Kaufman’s interpretation of these remains hinges, of course, on a partially broken paving slab below the so-called Dome of the Spirits, which he claims was the Foundation Stone. However, the shape of this stone, with a rectangular projection on its eastern side, makes it abundantly clear that it is indeed a paving slab. The purpose of this rectangular projection is to enable a smaller paving slab to be laid next to it. Kaufman’s theory also contradicts Josephus’s historical record that the Temple stood on the summit of the mountain. The bedrock below Kaufman’s paving slab, which, incidentally, is smaller than other paving slabs found in front of the Double and Triple Gates, is about 16 feet lower than es-Sakhra according to Warren’s plans! The slab is also far too small for a foundation of the Temple, as the Holy of Holies alone was about 10 times larger than this stone.
Additionally, it is archaeologically unsound to use the orientation of cisterns to prove the direction of a building above.
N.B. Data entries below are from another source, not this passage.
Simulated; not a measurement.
{"formula": "ZnMoN2", "space_group": "P6_3/mmc", "property": "Seebeck coefficient against doping and temperature", "of": {"carriers": "holes"}, "method": {"name": "Boltzmann equation at a constant relaxation time, on HSE06's bands with spin–orbit coupling, as our own script fitted them to its levels and r²SCAN's", "program": "The DFT code and BoltzTraP2 26.3.1", "known_error": "In our tests on 16 doped crystals with gaps under 1 eV in r²SCAN, it missed 66 measured coefficients by 20 μV/K in the median, and nine in ten by under 70."}, "notes": ["BoltzTraP2 interpolated the bands from 138 k-points that symmetry leaves distinct, and misses further points near the edges by about 3 meV.", "Each mass is that of one parabolic band with as many holes and the same conductivity or Seebeck coefficient. Those are of the holes alone, and count the undoped crystal's own among them.", "The values without an axis are for grains of all orientations side by side.", "While one sign of carrier conducts, the coefficient depends on how the relaxation time changes with energy, and not on its length. The second set of values has scattering in proportion to the density of states, which in doped crystals missed measurements by more, nearly always falling short, and sometimes had the wrong sign.", "The highest power factor is sought among the dopings of 10¹⁷ to 10²¹ per cm³ that give the coefficient the carriers' own sign, and leave the Fermi level within 0.5 eV of the gap.", "Doping only moves the Fermi level in the static crystal's bands, which is crude at 10²¹ per cm³. Phonon drag and polarons are left out, and whether the crystal can be so doped or so heated isn't calculated."], "caution": "Some of these results are doubtful; see the notes after them.", "values": {"net_doping_per_cm3": [1e+18, 1e+19, 1e+20, 1e+21], "seebeck_coefficient_microvolt_per_K": {"300 K": [446, 250, 89, 22], "600 K": [536, 339, 159, 43], "900 K": [456, 393, 207, 64]}, "seebeck_coefficient_with_scattering_by_density_of_states_microvolt_per_K": {"300 K": [404, 211, 57, 7], "600 K": [488, 292, 118, 20], "900 K": [504, 345, 162, 35]}, "seebeck_coefficient_by_axis_microvolt_per_K": {"a": {"300 K": [446, 251, 90, 23], "600 K": [535, 338, 157, 45], "900 K": [475, 391, 204, 65]}, "c": {"300 K": [444, 249, 87, 18], "600 K": [537, 341, 164, 40], "900 K": [412, 397, 213, 62]}}, "conductivity_over_relaxation_time_1e18_per_ohm_m_s": {"300 K": [0.041, 0.41, 3.9, 37], "600 K": [0.04, 0.4, 3.9, 38], "900 K": [0.047, 0.39, 3.9, 37]}, "conductivity_over_relaxation_time_by_axis_1e18_per_ohm_m_s": {"a": {"300 K": [0.044, 0.44, 4.2, 40], "600 K": [0.043, 0.43, 4.2, 39], "900 K": [0.049, 0.42, 4.1, 39]}, "c": {"300 K": [0.036, 0.36, 3.4, 32], "600 K": [0.035, 0.34, 3.4, 34], "900 K": [0.042, 0.35, 3.5, 34]}}, "undoped_seebeck_coefficient_microvolt_per_K": {"600 K": -179, "900 K": -134}, "undoped_seebeck_coefficient_with_scattering_by_density_of_states_microvolt_per_K": {"600 K": 448, "900 K": 329}, "undoped_seebeck_coefficient_by_axis_microvolt_per_K": {"a": {"600 K": -77, "900 K": -63}, "c": {"600 K": -359, "900 K": -261}}, "undoped_conductivity_over_relaxation_time_1e18_per_ohm_m_s": {"600 K": 0.00062, "900 K": 0.026}, "undoped_conductivity_over_relaxation_time_by_axis_1e18_per_ohm_m_s": {"a": {"600 K": 0.0006, "900 K": 0.025}, "c": {"600 K": 0.00067, "900 K": 0.028}}, "undoped_carriers_of_each_sign_per_cm3": {"600 K": 6900000000000000.0, "900 K": 3e+17}, "fermi_level_below_the_valence_band_top_eV": {"300 K": [-0.07, -0.01, 0.1, 0.49], "600 K": [-0.2, -0.07, 0.08, 0.48], "900 K": [-0.33, -0.16, 0.05, 0.48]}, "conductivity_mass_in_electron_masses": {"300 K": [0.69, 0.68, 0.71, 0.76], "600 K": [0.7, 0.71, 0.72, 0.75], "900 K": [0.71, 0.72, 0.72, 0.75]}, "seebeck_mass_in_electron_masses": {"300 K": [0.69, 0.68, 0.68, 0.72], "600 K": [0.69, 0.69, 0.72, 0.73], "900 K": [0.72, 0.72, 0.73, 0.73]}, "highest_power_factor_over_relaxation_time_1e10_W_per_m_K2_s": {"300 K": 3.3, "600 K": 11, "900 K": 20}, "doping_at_that_power_factor_per_cm3": {"300 K": 4e+19, "600 K": 3e+20, "900 K": 3e+20}, "seebeck_coefficient_at_that_power_factor_microvolt_per_K": {"300 K": 135, "600 K": 105, "900 K": 131}, "gap_of_these_bands_eV": 0.98}, "structure": {"cell": {"a": 2.905, "c": 10.694}, "sites": [["Zn", "2a", 0, 0, 0], ["Mo", "2c", "1/3", "2/3", 0.25], ["N", "4f", "1/3", "2/3", 0.6294]], "relaxed_in": "r²SCAN", "starting_structure": "a calculated one from the Open Quantum Materials Database"}, "ground_state": {"method": "r²SCAN", "program": "dft", "energy_above_hull_meV_per_atom": 22, "magnetic_order": "none"}, "notes_on_the_results": {"notes": ["The bands are r²SCAN's, corrected by a fit to HSE06's own levels at 48 k-points. Near the edges the fit misses a point that is left out of it by about 1 meV, on average.", "The bands have a gap of 0.98 eV, against a gap of 0.48 eV in r²SCAN with spin–orbit coupling.", "Within 0.3 eV of their top, the valence bands have maxima at Γ (one valley).", "The undoped crystal's own electrons and holes change the coefficient by 10 μV/K or more up to 10¹⁸ per cm³ at 900 K, and the second set's often at heavier doping and lower temperature too. Those values hang on the gap, and on giving electrons and holes the same relaxation time.", "The undoped values hang on the gap, and the coefficient above all on the assumption that electrons and holes have the same relaxation time. At 600 and 900 K the two sets disagree even in its sign, so the bands alone don't settle it. At 600 K they hold only for a perfect crystal, since a real one's defects can outnumber so few carriers. At 300 K the gap is too wide for the sums to give them.", "The remaining notes are on the crystal's structure and ground state.", "Another structure of this formula, one from the Materials Project in space group P6_3mc, lies 15 meV per atom below the crystal.", "In r²SCAN, a gap as narrow as this crystal's is often half the real one, or less."]}, "run_times": {"this_property": ["r²SCAN+SOC single point with band energies, 2 runs (8 atoms, 300 k-points): 8 s (bands at 63 k-points) and 9 s (bands at 112 k-points) on 16 vCPUs (AMD EPYC).", "r²SCAN+SOC single point with band energies, 2 runs (8 atoms, 300 k-points): 11 s (bands at 16 k-points) and 12 s (bands at 3 k-points) on 4 vCPUs (AMD EPYC).", "Gaussian-process model of a hybrid's correction to the bands, 3 runs: 1 to 2 s each on 4 vCPUs (AMD EPYC), summing to 4 s.", "HSE06+SOC single point with band energies, 2 runs (8 atoms, 98 k-points, light settings): 43 s (bands at 18 k-points) and 44 s (bands at 14 k-points) on 16 vCPUs (AMD EPYC).", "BoltzTraP2, band interpolation and Boltzmann transport (8 atoms, 4 bands, 138 irreducible k-points): 8 s on 4 vCPUs (AMD EPYC).", "BoltzTraP2, band interpolation and search for valleys (8 atoms, 4 bands, 138 irreducible k-points): 3 s on 4 vCPUs (AMD EPYC).", "Together these used 30 vCPU-minutes."]}}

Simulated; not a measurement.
{"material": "amorphous Si₅₃Mg₂₃Y₁₉B₅ oxide", "family": "silicate glasses and oxynitrides", "design": {"base": "Si", "second": "Mg", "second_percent": 23, "third": "Y", "third_percent": 19, "fourth": "B", "fourth_percent": 5, "nitrogen": 0}, "nominal_atomic_percent": {"B": 1.89, "Mg": 8.68, "O": 62.26, "Si": 20.0, "Y": 7.17}, "method": "One cell of this glass, which learned potentials quenched from the melt and DFT then relaxed. One cell's values scatter about the glass's. Springs kept the hot anions from pairing. So fast a quench leaves more disorder than a real glass has, and the composition may really crystallise or unmix. VASP then calculated the cells in r²SCAN+rVV10 at one k-point, without spin. A cell counts as relaxed if no force is over 0.15 eV/Å. A learned potential proposes how the ions follow a strain or a field, and directions in which it slides are pinned. That can leave one cell's modulus a fifth too high. The moduli are Voigt's averages, an upper bound. Neighbours are counted within 1.32 times the cation's usual distance to its three nearest anions, and their means are over the cations. The mean bond length averages each kind of bond's median. The formation energy is from the elements' crystals and molecules, whose runs had their own cutoff and k-meshes, with no correction. The electrons' responses are plain r²SCAN's. The spectrum is of independent electrons on a finer mesh, with the empty bands raised by HSE06's shift. Tauc's line is fitted where α is 30,000 to 200,000 per cm, and no gap is given where it ends well below the cells' lowest transitions. The index is at 633 nm, from ε∞ in a finite field, with that spectrum's dispersion.", "check_against_measurements": {"summary": "Against measurements on dense films and bulk glasses of oxides and oxynitrides, this method's mean error, and its root-mean-square error in a change, were: density 1% low and 5% (45 cases); Young's modulus 18% low and 21% (29 cases); index 1% high and 3% (34 cases); dielectric constant κ 3% low and 37% (76 cases); Tauc gap 13% low and 23% (31 cases, and 1 with no value). Over amorphous materials of all sorts, they were 1% high and 2% for 50 bond lengths, and 1% high and 13% for 53 coordination numbers. No formation energy or thermal conductivity was compared.", "properties": {"density": {"bar": "met", "least_change_taken_as_resolved": "12%"}, "Young's modulus": {"bar": "missed, with an error in a change of 21% (23% among films), against a bar of 11% and 64% for predicting no change", "least_change_taken_as_resolved": "26%"}, "refractive index": {"bar": "missed, with an error in a change of 4.1% among films, against a bar of 3.5% and 19% for predicting no change", "least_change_taken_as_resolved": "7%"}, "dielectric constant κ": {"bar": "missed, with an error in a change of 37% (45% among films), against a bar of 15% and 90% for predicting no change", "least_change_taken_as_resolved": "57%"}, "Tauc gap": {"bar": "missed, with an error in a change of 23%, against a bar of 9% and 39% for predicting no change", "least_change_taken_as_resolved": "26%"}, "mean bond length": {"bar": "missed, with an error in a change of 2.7% among films, against a bar of 2% and 22% for predicting no change", "least_change_taken_as_resolved": "4%"}, "mean coordination number": {"bar": "missed, with an error in a change of 13% (15% among films), against a bar of 10% and 69% for predicting no change", "least_change_taken_as_resolved": "17%"}}}, "atoms_in_the_cell": {"B": 1, "Mg": 9, "O": 61, "Si": 20, "Y": 7}, "density_g_per_cm3": 3.194, "youngs_modulus_gpa": 95.661, "mean_coordination": 4.73, "mean_bond_length_angstrom": 1.91, "formation_energy_ev_per_atom": -3.13, "bulk_modulus_gpa": 68.969, "shear_modulus_gpa": 37.697, "failures": [], "structure_from_the_learned_potential": {"cubic_cell_side_angstrom": 10.772, "positions_angstrom": {"B": [[1.017, 8.491, 4.396]], "Mg": [[7.054, 1.422, 4.208], [5.382, 0.165, 9.865], [0.375, 8.906, 8.568], [6.642, 5.13, 0.501], [3.878, 3.018, 10.608], [9.155, 0.181, 7.972], [2.16, 2.86, 5.743], [5.662, 7.283, 2.912], [3.66, 1.394, 7.74]], "O": [[6.856, 1.333, 10.223], [2.222, 2.019, 0.624], [3.692, 0.337, 3.475], [9.522, 2.78, 6.145], [2.345, 7.094, 0.888], [0.895, 10.564, 10.363], [5.359, 0.43, 7.856], [8.813, 5.9, 0.603], [9.055, 0.967, 4.299], [4.711, 8.999, 2.895], [7.714, 10.3, 7.061], [8.551, 2.144, 8.397], [0.745, 1.216, 5.239], [5.339, 2.416, 3.471], [9.883, 10.138, 1.44], [7.023, 2.002, 6.267], [5.281, 5.022, 7.189], [5.683, 6.932, 4.84], [2.747, 2.863, 3.744], [7.138, 6.234, 2.301], [3.302, 5.856, 8.638], [4.975, 6.671, 0.53], [5.877, 0.033, 5.217], [6.962, 7.065, 7.147], [1.741, 1.83, 7.43], [8.516, 6.52, 5.351], [7.542, 8.7, 4.655], [3.786, 7.591, 6.59], [7.37, 1.684, 2.28], [5.567, 3.421, 0.926], [9.983, 5.302, 9.184], [0.098, 10.437, 7.342], [4.927, 0.905, 1.351], [10.761, 7.727, 10.326], [3.442, 0.64, 9.668], [4.058, 6.058, 2.794], [3.908, 1.88, 5.725], [10.616, 8.105, 5.082], [2.691, 10.223, 1.265], [9.583, 1.419, 10.556], [4.689, 8.072, 9.038], [9.978, 7.48, 7.507], [3.045, 4.687, 0.665], [10.734, 3.255, 3.977], [2.867, 4.545, 6.425], [9.497, 5.246, 3.123], [9.54, 7.727, 2.368], [3.898, 3.269, 8.661], [9.38, 9.776, 9.512], [7.761, 4.442, 7.172], [2.559, 10.322, 6.399], [10.754, 5.515, 5.623], [6.989, 8.181, 10.426], [8.325, 3.612, 10.622], [6.902, 5.668, 9.334], [1.41, 5.308, 3.486], [2.24, 7.949, 4.517], [0.735, 9.452, 3.48], [0.189, 4.357, 0.558], [2.03, 7.949, 8.655], [4.912, 9.447, 0.441]], "Si": [[10.744, 4.936, 4.097], [3.47, 7.488, 8.143], [8.16, 2.914, 7.0], [7.117, 7.382, 5.482], [10.134, 1.987, 4.869], [6.457, 0.398, 6.687], [5.417, 8.082, 10.491], [3.945, 1.833, 4.122], [10.011, 10.654, 10.721], [9.947, 6.906, 6.013], [8.197, 2.092, 10.041], [2.327, 0.52, 0.037], [3.567, 6.112, 1.273], [1.291, 0.484, 6.666], [3.829, 4.566, 7.736], [4.243, 10.247, 1.95], [9.583, 4.663, 10.59], [5.914, 2.142, 1.879], [8.732, 6.362, 2.218], [6.698, 5.55, 7.758]], "Y": [[8.695, 7.384, 9.417], [1.289, 6.078, 9.868], [9.245, 9.57, 3.607], [4.062, 9.479, 5.111], [1.591, 3.537, 2.04], [0.845, 8.632, 1.398], [3.349, 6.097, 4.875]]}}, "structure_relaxed_by_dft": {"cubic_cell_side_angstrom": 10.75, "positions_angstrom": {"B": [[0.99, 8.526, 4.406]], "Mg": [[7.061, 1.49, 4.161], [5.359, 0.114, 9.798], [0.38, 8.879, 8.57], [6.62, 5.135, 0.504], [3.867, 3.042, 10.575], [9.136, 0.171, 7.953], [2.161, 2.869, 5.736], [5.676, 7.286, 2.959], [3.664, 1.364, 7.708]], "O": [[6.783, 1.334, 10.191], [2.245, 2.006, 0.601], [3.671, 0.352, 3.466], [9.532, 2.748, 6.158], [2.352, 7.097, 0.884], [0.869, 10.541, 10.359], [5.382, 0.399, 7.793], [8.808, 5.876, 0.618], [9.04, 0.989, 4.258], [4.693, 8.98, 2.916], [7.755, 10.3, 6.927], [8.502, 2.126, 8.388], [0.758, 1.19, 5.238], [5.342, 2.413, 3.44], [9.815, 10.084, 1.443], [7.012, 2.04, 6.231], [5.298, 4.979, 7.188], [5.648, 6.801, 4.853], [2.758, 2.887, 3.747], [7.116, 6.223, 2.297], [3.318, 5.845, 8.626], [4.964, 6.634, 0.502], [5.889, 0.081, 5.134], [6.941, 7.059, 7.132], [1.745, 1.856, 7.422], [8.506, 6.516, 5.348], [7.415, 8.613, 4.542], [3.785, 7.595, 6.575], [7.381, 1.726, 2.229], [5.538, 3.435, 0.908], [9.974, 5.28, 9.175], [0.113, 10.416, 7.358], [4.918, 0.9, 1.348], [10.747, 7.714, 10.332], [3.421, 0.56, 9.606], [4.059, 6.052, 2.784], [3.919, 1.891, 5.72], [10.579, 8.125, 5.108], [2.679, 10.193, 1.266], [9.523, 1.397, 10.544], [4.695, 8.085, 9.021], [9.966, 7.459, 7.523], [3.019, 4.685, 0.652], [0.0, 3.249, 4.001], [2.874, 4.55, 6.404], [9.435, 5.182, 3.141], [9.557, 7.671, 2.41], [3.889, 3.242, 8.636], [9.335, 9.74, 9.486], [7.789, 4.455, 7.172], [2.592, 10.329, 6.44], [0.001, 5.524, 5.608], [6.989, 8.171, 10.439], [8.28, 3.601, 10.6], [6.892, 5.664, 9.329], [1.387, 5.329, 3.429], [2.217, 7.979, 4.501], [0.683, 9.489, 3.493], [0.18, 4.313, 0.579], [2.029, 7.928, 8.647], [4.898, 9.416, 0.463]], "Si": [[10.722, 4.934, 4.083], [3.474, 7.48, 8.134], [8.16, 2.92, 6.994], [7.071, 7.321, 5.459], [10.136, 1.973, 4.864], [6.472, 0.42, 6.61], [5.414, 8.057, 10.483], [3.952, 1.843, 4.116], [9.963, 10.61, 10.707], [9.933, 6.906, 6.021], [8.141, 2.079, 10.032], [2.322, 0.497, 0.023], [3.564, 6.102, 1.266], [1.298, 0.493, 6.682], [3.834, 4.55, 7.719], [4.231, 10.226, 1.954], [9.558, 4.63, 10.576], [5.903, 2.145, 1.839], [8.714, 6.325, 2.23], [6.7, 5.543, 7.751]], "Y": [[8.689, 7.363, 9.429], [1.289, 6.056, 9.854], [9.164, 9.547, 3.59], [4.063, 9.488, 5.113], [1.594, 3.511, 2.03], [0.844, 8.597, 1.44], [3.331, 6.11, 4.855]]}}, "run_times": ["melt and quench on the learned potential PET-MAD-S 1.6 (with VASP's single points, to correct its pressure), 6 runs (98 to 103 atoms): 5,877 to 7,697 s each on 4 vCPUs (AMD EPYC).", "r²SCAN+rVV10 relaxation in VASP, 6 runs (98 to 103 atoms): 305 to 717 s each on 16 vCPUs (AMD EPYC, Intel Xeon).", "r²SCAN response to a field in VASP, 4 runs (98 to 103 atoms): 745 to 1,787 s each on 16 vCPUs (AMD EPYC, Intel Xeon).", "r²SCAN+rVV10 force constants in VASP, 4 runs (98 to 103 atoms): 488 to 739 s each on 16 vCPUs (AMD EPYC, Intel Xeon).", "r²SCAN+rVV10 elastic constants in VASP, 6 runs (98 to 103 atoms): 703 to 1,165 s each on 16 vCPUs (AMD EPYC, Intel Xeon).", "HSE06 levels in VASP, 4 runs (98 to 103 atoms): 232 to 306 s each on 16 vCPUs (AMD EPYC).", "r²SCAN optical spectrum in VASP, 4 runs (98 to 103 atoms): 472 to 926 s each on 16 vCPUs (AMD EPYC, Intel Xeon)."]}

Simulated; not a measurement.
{"formula": "C4HClN2S2", "space_group": "P2_1/c", "property": "electric field gradients and quadrupole couplings", "method": {"name": "r²SCAN+rVV10", "program": "dft", "known_error": "In our tests on 74 crystals, 83 quadrupole couplings of various elements lay typically 10% from the measured ones, and within 25% four times in five, though small ones can be far off."}, "notes": ["The gradients are for atoms at rest. Vzz is the tensor's principal value of largest size. A coupling is the size of eQVzz/h, for the isotope's tabulated quadrupole moment Q (Stone, IAEA, INDC(NDS)-0833, 2021). A site's number counts its element's sites in the structure's order.", "Our tests had no ²H, and no ¹⁴N in a molecule. Where water or a CH₃, NH₃ or NH₄ group turns, a measured coupling is an average, and can be far smaller."], "caution": "Some of these results are doubtful; see the notes after them.", "structure": {"cell": {"a": 7.537, "b": 11.092, "c": 7.941, "beta": 106.38}, "sites": [["C", "4e", 0.0788, 0.2111, 0.3482], ["C", "4e", 0.1747, 0.0776, 0.9428], ["C", "4e", 0.1992, 0.1999, 0.9561], ["C", "4e", 0.2982, 0.0023, 0.0605], ["H", "4e", 0.062, 0.0382, 0.8414], ["N", "4e", 0.1089, 0.0974, 0.375], ["N", "4e", 0.4041, 0.5552, 0.664], ["S", "4e", 0.2869, 0.0592, 0.5357], ["S", "4e", 0.3816, 0.2333, 0.6121], ["Cl", "4e", 0.1121, 0.7429, 0.8149]], "relaxed_in": "r²SCAN+rVV10", "starting_structure": "a measured one from the Crystallography Open Database"}, "values": {"sites": {"C1": {"Vzz_1e21_V_per_m2": 1.82, "asymmetry": 0.78}, "C2": {"Vzz_1e21_V_per_m2": 1.13, "asymmetry": 0.63}, "C3": {"Vzz_1e21_V_per_m2": -2.19, "asymmetry": 0.26}, "C4": {"Vzz_1e21_V_per_m2": -3.73, "asymmetry": 0.17}, "H": {"Vzz_1e21_V_per_m2": 2.77, "asymmetry": 0.12, "isotope": "2H", "quadrupole_coupling_size_MHz": 0.191, "highest_NQR_line_MHz": 0.149}, "N1": {"Vzz_1e21_V_per_m2": -7.88, "asymmetry": 0.23, "isotope": "14N", "quadrupole_coupling_size_MHz": 3.9, "highest_NQR_line_MHz": 3.14}, "N2": {"Vzz_1e21_V_per_m2": -6.81, "asymmetry": 0.37, "isotope": "14N", "quadrupole_coupling_size_MHz": 3.37, "highest_NQR_line_MHz": 2.84}, "S1": {"Vzz_1e21_V_per_m2": -26.8, "asymmetry": 0.9, "isotope": "33S", "quadrupole_coupling_size_MHz": 45.0, "highest_NQR_line_MHz": 25.3}, "S2": {"Vzz_1e21_V_per_m2": -20.7, "asymmetry": 0.88, "isotope": "33S", "quadrupole_coupling_size_MHz": 34.8, "highest_NQR_line_MHz": 19.5}, "Cl": {"Vzz_1e21_V_per_m2": 36.2, "asymmetry": 0.15, "Vzz_axis": "towards a neighbouring C", "isotope": "35Cl", "quadrupole_coupling_size_MHz": 71.4, "highest_NQR_line_MHz": 35.8}}}, "ground_state": {"method": "r²SCAN+rVV10", "program": "dft", "energy_above_hull_meV_per_atom": 377, "magnetic_order": "none"}, "notes_on_the_results": {"notes": ["Among the atoms of Cl, Vzz lies along 2 different directions.", "By Löwdin's projections, Cl's p orbital along the axis of Vzz holds 1.25 electrons, and the two across it 1.92 each on average. These counts move charge from anions to cations, so they compare only between sites with like neighbours, and to about 0.03 electron. In our tests such counts followed large changes of a gradient, but not always those of about 10%.", "Where the asymmetry is near 1, Vzz's sign and axis say little.", "The remaining notes are on the crystal's structure and ground state.", "In our tests on crystals of molecules, so narrow a gap in r²SCAN+rVV10 was typically 25 to 40% narrower than HSE06's, which may itself be too narrow."]}, "run_times": {"this_property": ["r²SCAN+rVV10 single point with electric field gradients (40 atoms, 60 k-points): 20 s on 16 vCPUs (AMD EPYC).", "r²SCAN+rVV10 single point (40 atoms, 60 k-points): 30 s on 16 vCPUs (AMD EPYC).", "Together these used 13 vCPU-minutes."]}}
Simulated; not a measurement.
{"formula": "LuGaO3", "space_group": "Pnma", "property": "elastic stiffness", "method": {"name": "r²SCAN, from the stresses under strains of about 1% with the atoms relaxed, at 0 K", "program": "dft", "known_error": "In our tests of r²SCAN on semiconductors and insulators without moments, the bulk modulus was typically 6% from the measured one (167 crystals), and the shear modulus 4%, mostly too high (57)."}, "notes": ["The constants are the independent ones, in Voigt's notation, with x along a and y in the plane of a and b.", "The first three moduli are a polycrystal's, as Hill's means of Reuss's and Voigt's bounds, and they give the sound speeds and the Debye temperature. The hydrostatic bulk modulus is a single crystal's, in the limit of zero pressure. The minimum conductivity is Cahill's estimate of what vibrations alone would carry in the same solid fully disordered, at high temperature, and isn't the crystal's.", "An elastically stable crystal can still have unstable vibrations.", "The remaining notes are on the crystal's structure and ground state.", "Another structure of this formula, one from the Materials Project in space group P6_3cm, lies 22 meV per atom below the crystal.", "The gap in r²SCAN is typically 20 to 30% too narrow, by our tests."], "structure": {"cell": {"a": 5.498, "b": 7.494, "c": 5.176}, "sites": [["Lu", "4c", 0.0712, 0.25, 0.4793], ["Ga", "4a", 0, 0, 0], ["O", "4c", 0.4581, 0.25, 0.6173], ["O", "8d", 0.1938, 0.5594, 0.6911]], "relaxed_in": "r²SCAN", "starting_structure": "a calculated one from the Open Quantum Materials Database"}, "values": {"bulk_modulus_GPa": 208, "shear_modulus_GPa": 96.0, "young_modulus_GPa": 249, "poisson_ratio": 0.3, "elastically_stable": true, "elastic_constants_GPa": {"C11": 358, "C12": 163, "C13": 146, "C22": 287, "C23": 140, "C33": 338, "C44": 93.5, "C55": 85.1, "C66": 132}, "density_g_per_cm3": 9.12, "hydrostatic_bulk_modulus_GPa": 207, "bulk_modulus_bounds_GPa": [207, 209], "shear_modulus_bounds_GPa": [94.2, 97.7], "universal_anisotropy_index": 0.2, "bulk_over_shear_modulus": 2.17, "young_moduli_along_x_y_z_GPa": [250, 193, 253], "linear_compressibilities_along_x_y_z_per_TPa": [1.23, 2.01, 1.59], "longitudinal_sound_speed_km_per_s": 6.07, "transverse_sound_speed_km_per_s": 3.24, "mean_sound_speed_km_per_s": 3.62, "debye_temperature_K": 490, "minimum_lattice_thermal_conductivity_W_per_m_K": 1.4}, "measured": ["Measured on LuGaO3 (phase not stated): density 8.8 g/cm³."], "ground_state": {"method": "r²SCAN", "program": "dft", "energy_above_hull_meV_per_atom": 35, "magnetic_order": "none"}, "run_times": {"this_property": ["r²SCAN relaxation in a fixed cell for the elastic constants, 6 runs (20 atoms, 96 k-points, 4 steps): 17 to 22 s each on 16 vCPUs (AMD EPYC), summing to 1.9 min."]}}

Cisterns are usually round or cut at right angles to the bedrock formation, which is not necessarily the direction of the building above.
The opinion of the archaeological community as to Kaufman’s theory is summed up in Stern, New Encyclopedia, vol. 2, p. 743: “An attempt by A. Kaufman to ‘shift’ the location of the Temple slightly to the north of this traditional site [of the Dome of the Rock], relying on unclear archaeological remains he ascribes to the Second Temple period and on other evidence, lacks concrete proof.”
16.
This is confirmed by Clermont-Ganneau’s other observations in the northern part of the Dome of the Rock, where he found bedrock in general a meter below the floor of the Dome of the Rock. In 1959 Bellarmino Bagatti (Recherches sur le site du Temple de Jerusalem (Ier–VIIe siecle) [Jerusalem: Franciscan Printing Press, 1979], pp. 28–29) noticed bedrock at several places below the floor during repair operations conducted at that time.